I've known believers in Jesus who struggled with guilt for saying "no" to taking on a new responsibility in a church or a parachurch organization. Many of them felt that by not agreeing to do more, they were failing to "walk by faith." Yet they are all people who possess good reasons for carefully selecting their priorities. Some of them are moving from being single to married life, or from being a student to working.
In Ecclesiastes 3:1-8, wisdom recognizes that everything has its own season, in human activities as in the realm of nature. There is "a time to search [for work, marriage, new friends] and a time to quit searching" (v.6). There comes a time in life when we should curtail certain commitments and funnel our energy into something else, putting aside what we did in the past. For instance, a mother shouldn't feel guilty about spending her time nurturing her child and not having as much time to serve in church as she once did. It's necessary that we experience these seasons of change.

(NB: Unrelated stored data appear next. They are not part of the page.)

ML-r2SCAN predicts that orthorhombic HfMg7Sc2In14Ag7Sn7 (space group Ama2) has a volume-normalised absorption cross-section of a small spherical particle in water over 700–1350 nm of 2.66 μm²/μm³.
ML-r2SCAN gives Ba2TaS4 (space group I4/mmm) a volume-normalised absorption cross-section of a small spherical particle in water over 700–1350 nm of 10.3 μm²/μm³.
ML-r2SCAN gives cubic Ru2As (space group Fm-3m) a volume-normalised absorption cross-section of a small spherical particle in water over 700–1350 nm of 5.54 μm²/μm³.
ML-r2SCAN+rVV10 gives orthorhombic Mn3InGaAs4 (space group Cmmm) a volume-normalised absorption cross-section of a small spherical particle in water over 700–1350 nm of 5.29 μm²/μm³.
ML-r2SCAN gives rhombohedral Y2Pd3P (space group R-3m) a volume-normalised absorption cross-section of a small spherical particle in water over 700–1350 nm of 5.59 μm²/μm³.
ML-r2SCAN predicts that ZrMo2Mn9 (space group R-3m) has a volume-normalised absorption cross-section of a small spherical particle in water over 700–1350 nm of 3.73 μm²/μm³.
ML-r2SCAN predicts that ErZr2Fe9 (space group R-3m) has a volume-normalised absorption cross-section of a small spherical particle in water over 700–1350 nm of 3.99 μm²/μm³.
ML-r2SCAN gives rhombohedral Sc4Au2CuZn (space group R-3m) a volume-normalised absorption cross-section of a small spherical particle in water over 700–1350 nm of 10.7 μm²/μm³.
ML-r2SCAN predicts that Hf2MnAl (space group P4/mmm) has a volume-normalised absorption cross-section of a small spherical particle in water over 700–1350 nm of 2.77 μm²/μm³.
ML-r2SCAN predicts that BaSr2Cu2 (space group P4/mbm) has a volume-normalised absorption cross-section of a small spherical particle in water over 700–1350 nm of 7.09 μm²/μm³.
ML-r2SCAN+rVV10 predicts that monoclinic BaLa2HfAs4 (space group P2/m) has a volume-normalised absorption cross-section of a small spherical particle in water over 700–1350 nm of 4.70 μm²/μm³.
ML-r2SCAN gives Sr2Au2In (space group P4/mbm) a volume-normalised absorption cross-section of a small spherical particle in water over 700–1350 nm of 6.54 μm²/μm³.
ML-r2SCAN gives trigonal Mg3ScC2Sb2 (space group P3m1) a volume-normalised absorption cross-section of a small spherical particle in water over 700–1350 nm of 5.26 μm²/μm³.
ML-r2SCAN gives orthorhombic BaPt2P3 (space group Cmcm) a volume-normalised absorption cross-section of a small spherical particle in water over 700–1350 nm of 4.28 μm²/μm³.
ML-r2SCAN gives Sc2Mn3Sn (space group P63/mmc) a volume-normalised absorption cross-section of a small spherical particle in water over 700–1350 nm of 5.36 μm²/μm³.
ML-r2SCAN predicts that monoclinic HfTiSb4 (space group Cm) has a volume-normalised absorption cross-section of a small spherical particle in water over 700–1350 nm of 3.40 μm²/μm³.
ML-r2SCAN predicts that trigonal MgSc4CuIr2Pd3 (space group P3m1) has a volume-normalised absorption cross-section of a small spherical particle in water over 700–1350 nm of 5.54 μm²/μm³.
ML-r2SCAN predicts that ZnSrRu2 (space group P4/mmm) has a volume-normalised absorption cross-section of a small spherical particle in water over 700–1350 nm of 4.27 μm²/μm³.
ML-r2SCAN predicts that cubic LaTaMg4 (space group F-43m) has a volume-normalised absorption cross-section of a small spherical particle in water over 700–1350 nm of 4.97 μm²/μm³.
ML-r2SCAN gives tetragonal Be4Al4CuIr3Rh (space group I4/mmm) a volume-normalised absorption cross-section of a small spherical particle in water over 700–1350 nm of 5.93 μm²/μm³.
ML-r2SCAN predicts that cubic ScAuZnAl (space group F-43m) has a volume-normalised absorption cross-section of a small spherical particle in water over 700–1350 nm of 4.21 μm²/μm³.
ML-r2SCAN predicts that Ra2Mg17 (space group Pm) has a volume-normalised absorption cross-section of a small spherical particle in water over 700–1350 nm of 2.44 μm²/μm³.
ML-r2SCAN predicts that NiPdGaAl (space group P4mm) has a volume-normalised absorption cross-section of a small spherical particle in water over 700–1350 nm of 7.10 μm²/μm³.
ML-r2SCAN predicts that hexagonal Mg4RuIrGe2 (space group P-6m2) has a volume-normalised absorption cross-section of a small spherical particle in water over 700–1350 nm of 5.80 μm²/μm³.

A fitted model's guesses (not calculations).

When an In₀.₅Al₀.₀₆₂₅Ga₀.₄₃₇₅As/GaAsSb (Sb content 37.5%) heterostructure grown on InP(001) is calculated with ML-HSE06 + spin-orbit coupling, the predicted second layer's gap is 0.64 eV.
We ran ML-HSE06 + spin-orbit coupling on In0.25Ga0.75As/In0.375Ga0.625As on GaAs(110) and found that its predicted second layer's gap is 0.8 eV.
We ran ML-HSE06 + spin-orbit coupling on an In₀.₅₆₂₅Al₀.₁₈₇₅Ga₀.₂₅As₀.₅P₀.₅/AlAsSb (Sb content 50%) heterostructure grown on InAs(001) and found that its predicted second layer's gap is 1.4 eV.
When an InGaP (In content 31.25%)/InGaAs (In content 18.75%) heterostructure grown on GaAs(001) is calculated with ML-HSE06 + spin-orbit coupling, the predicted second layer's gap is 1.0 eV.
When a ZnSSe (Se content 75%)/Zn₀.₃₇₅Mg₀.₆₂₅S₀.₁₈₇₅Se₀.₈₁₂₅ heterostructure grown on GaAs(001) is calculated with ML-HSE06 + spin-orbit coupling, the predicted second layer's gap is 3.0 eV.
We ran ML-HSE06 + spin-orbit coupling on an InAsP (P content 75%)/AlInSb (Al content 81.25%) heterostructure grown on InSb(001) and found that its predicted second layer's gap is 0.8 eV.
When In0.8125Ga0.1875As/In0.1875Ga0.8125As0.25P0.75 on In0.6875Ga0.3125P(001) is calculated with ML-HSE06 + spin-orbit coupling, the predicted second layer's gap is 1.5 eV.
When a Cd₀.₉₃₇₅Mg₀.₀₆₂₅Se₀.₅₆₂₅Te₀.₄₃₇₅/AlAsSb (Sb content 25%) heterostructure grown on CdS₀.₄₃₇₅Te₀.₅₆₂₅(001) is calculated with ML-HSE06 + spin-orbit coupling, the predicted second layer's gap is 1.0 eV.
We ran ML-HSE06 + spin-orbit coupling on an In₀.₁₂₅Al₀.₀₆₂₅Ga₀.₈₁₂₅As₀.₇₅Sb₀.₂₅/In₀.₅Al₀.₀₆₂₅Ga₀.₄₃₇₅As₀.₁₈₇₅P₀.₈₁₂₅ heterostructure grown on InAs₀.₂₅P₀.₇₅(001) and found that its predicted second layer's gap is 1.2 eV.
When a GaSb/In₀.₇₅Al₀.₂₅P₀.₃₁₂₅Sb₀.₆₈₇₅ heterostructure grown on GaSb(001) is calculated with ML-HSE06 + spin-orbit coupling, the predicted second layer's gap is 0.7 eV.
When a MgZnO (Mg content 12.5%)/GaN heterostructure grown on Mg₀.₃₁₂₅Zn₀.₆₈₇₅O(10−10) is calculated with ML-HSE06 + spin-orbit coupling, the predicted second layer's gap is 2.9 eV.
We ran ML-HSE06 + spin-orbit coupling on GaP/GaAs0.5625P0.4375 on GaAs0.3125P0.6875(110) and found that its predicted second layer's gap is 1.9 eV.
When Al0.125Ga0.875As0.5P0.5/Al0.8125Ga0.1875As0.125P0.875 on GaP(001) is calculated with ML-HSE06 + spin-orbit coupling, the predicted second layer's gap is 2.1 eV.
We ran ML-HSE06 + spin-orbit coupling on an InP/AlAs heterostructure grown on InAs₀.₉₃₇₅Sb₀.₀₆₂₅(001) and found that its predicted second layer's gap is 1.0 eV.
When an AlGaP (Al content 12.5%)/AlGaP (Al content 25%) heterostructure grown on In₀.₃₇₅Al₀.₆₂₅As(001) is calculated with ML-HSE06 + spin-orbit coupling, the predicted second layer's gap is 1.0 eV.
When an AlGaAs (Al content 18.75%)/GaAsP (P content 43.75%) heterostructure grown on InP(110) is calculated with ML-HSE06 + spin-orbit coupling, the predicted second layer's gap is 0.7 eV.
When an AlGaAs (Al content 31.25%)/GaAsSb (Sb content 12.5%) heterostructure grown on GaAs(001) is calculated with ML-HSE06 + spin-orbit coupling, the predicted second layer's gap is 1.0 eV.
We ran ML-HSE06 + spin-orbit coupling on an In₀.₃₁₂₅Ga₀.₆₈₇₅P₀.₁₈₇₅Sb₀.₈₁₂₅/Al₀.₁₂₅Ga₀.₈₇₅As₀.₁₈₇₅Sb₀.₈₁₂₅ heterostructure grown on MgS₀.₅Te₀.₅(110) and found that its predicted second layer's gap is 0.62 eV.
When CdS0.0625Te0.9375/Cd0.0625Mg0.9375Se0.375Te0.625 on Zn0.375Cd0.625Te(001) is calculated with ML-HSE06 + spin-orbit coupling, the predicted second layer's gap is 2.7 eV.
When Ge/In0.25Ga0.75As on Si0.8125Ge0.1875(110) is calculated with ML-HSE06 + spin-orbit coupling, the predicted second layer's gap is 0.7 eV.
When a GaPSb (Sb content 25%)/AlGaAs (Al content 62.5%) heterostructure grown on InP(001) is calculated with ML-HSE06 + spin-orbit coupling, the predicted second layer's gap is 1.5 eV.
We ran ML-HSE06 + spin-orbit coupling on AlSb/InAs0.375P0.625 on GaSb(001) and found that its predicted second layer's gap is 0.64 eV.
We ran ML-HSE06 + spin-orbit coupling on a GaAs/Al₀.₇₅Ga₀.₂₅As₀.₉₃₇₅Sb₀.₀₆₂₅ heterostructure grown on GaAs(001) and found that its predicted second layer's gap is 1.8 eV.
When an InAlP (In content 31.25%)/GaAsP (P content 75%) heterostructure grown on GaAs(001) is calculated with ML-HSE06 + spin-orbit coupling, the predicted second layer's gap is 1.6 eV.
We ran ML-HSE06 + spin-orbit coupling on an Al₀.₁₈₇₅Ga₀.₈₁₂₅As₀.₂₅P₀.₇₅/GaAsSb (Sb content 93.75%) heterostructure grown on GaAs₀.₂₅Sb₀.₇₅(001) and found that its predicted second layer's gap is 0.64 eV.
We ran ML-HSE06 + spin-orbit coupling on an AlGaP (Al content 68.75%)/AlAsP (P content 93.75%) heterostructure grown on GaP(001) and found that its predicted second layer's gap is 2.1 eV.
When a SiGe (Ge content 90.625%)/Zn₀.₈₇₅Mg₀.₁₂₅S₀.₃₇₅Se₀.₆₂₅ heterostructure grown on GaAs(001) is calculated with ML-HSE06 + spin-orbit coupling, the predicted second layer's gap is 2.6 eV.
We ran ML-HSE06 + spin-orbit coupling on an InGaSb (In content 25%)/GeSn (Sn content 9.375%) heterostructure grown on InP(001) and found that its predicted second layer's gap is 0.19 eV.
We ran ML-HSE06 + spin-orbit coupling on an InSb/Hg₀.₄₃₇₅Cd₀.₅₆₂₅S₀.₃₇₅Te₀.₆₂₅ heterostructure grown on CdTe(001) and found that its predicted second layer's gap is 0.40 eV.
We ran ML-HSE06 + spin-orbit coupling on a Cd₀.₂₅Mg₀.₇₅Se₀.₆₈₇₅Te₀.₃₁₂₅/HgMgSe (Hg content 25%) heterostructure grown on GaP₀.₂₅Sb₀.₇₅(110) and found that its predicted second layer's gap is 2.2 eV.
When an InGaAs (In content 43.75%)/SiGe (Ge content 56.25%) heterostructure grown on Si₀.₅Ge₀.₅(001) is calculated with ML-HSE06 + spin-orbit coupling, the predicted second layer's gap is 1.0 eV.
When an InGaSb (In content 31.25%)/AlGaSb (Al content 75%) heterostructure grown on GaAs₀.₁₂₅Sb₀.₈₇₅(110) is calculated with ML-HSE06 + spin-orbit coupling, the predicted second layer's gap is 1.2 eV.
Predictions of a model fitted to DFT.

Calculations on tetragonal SnZn₂La₅ (I4/mcm) with ML-r²SCAN yield a plasma energy ħω_p of 1.9 eV.
Calculations on a sulfur-on-yttrium antisite defect (S_Y) in monoclinic MgY₄S₇ (C2/m) (in the growth environment that most promotes this defect) with ML-r²SCAN+rVV10 with HSE06 band edges (remark: further charges may be stable) yield a formation energy with the Fermi level at midgap of 1.9 eV.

Even though every activity has an appropriate occasion, only God can truly know what that occasion is (vv.9-11). It's our responsibility to make the best and wisest decisions, and "whether [we] eat or drink, or whatever [we] do, do it all for the glory of God" (1 Corinthians 10:31). J. I. Packer wrote, "We must forsake the fallacy that faith is only demonstrated by what we are doing for God. Certainly, an active and growing faith will produce works in the life of a believer, but in reality, biblical faith demonstrates what God, in His power and grace, is doing for, in, and through the one who believes God."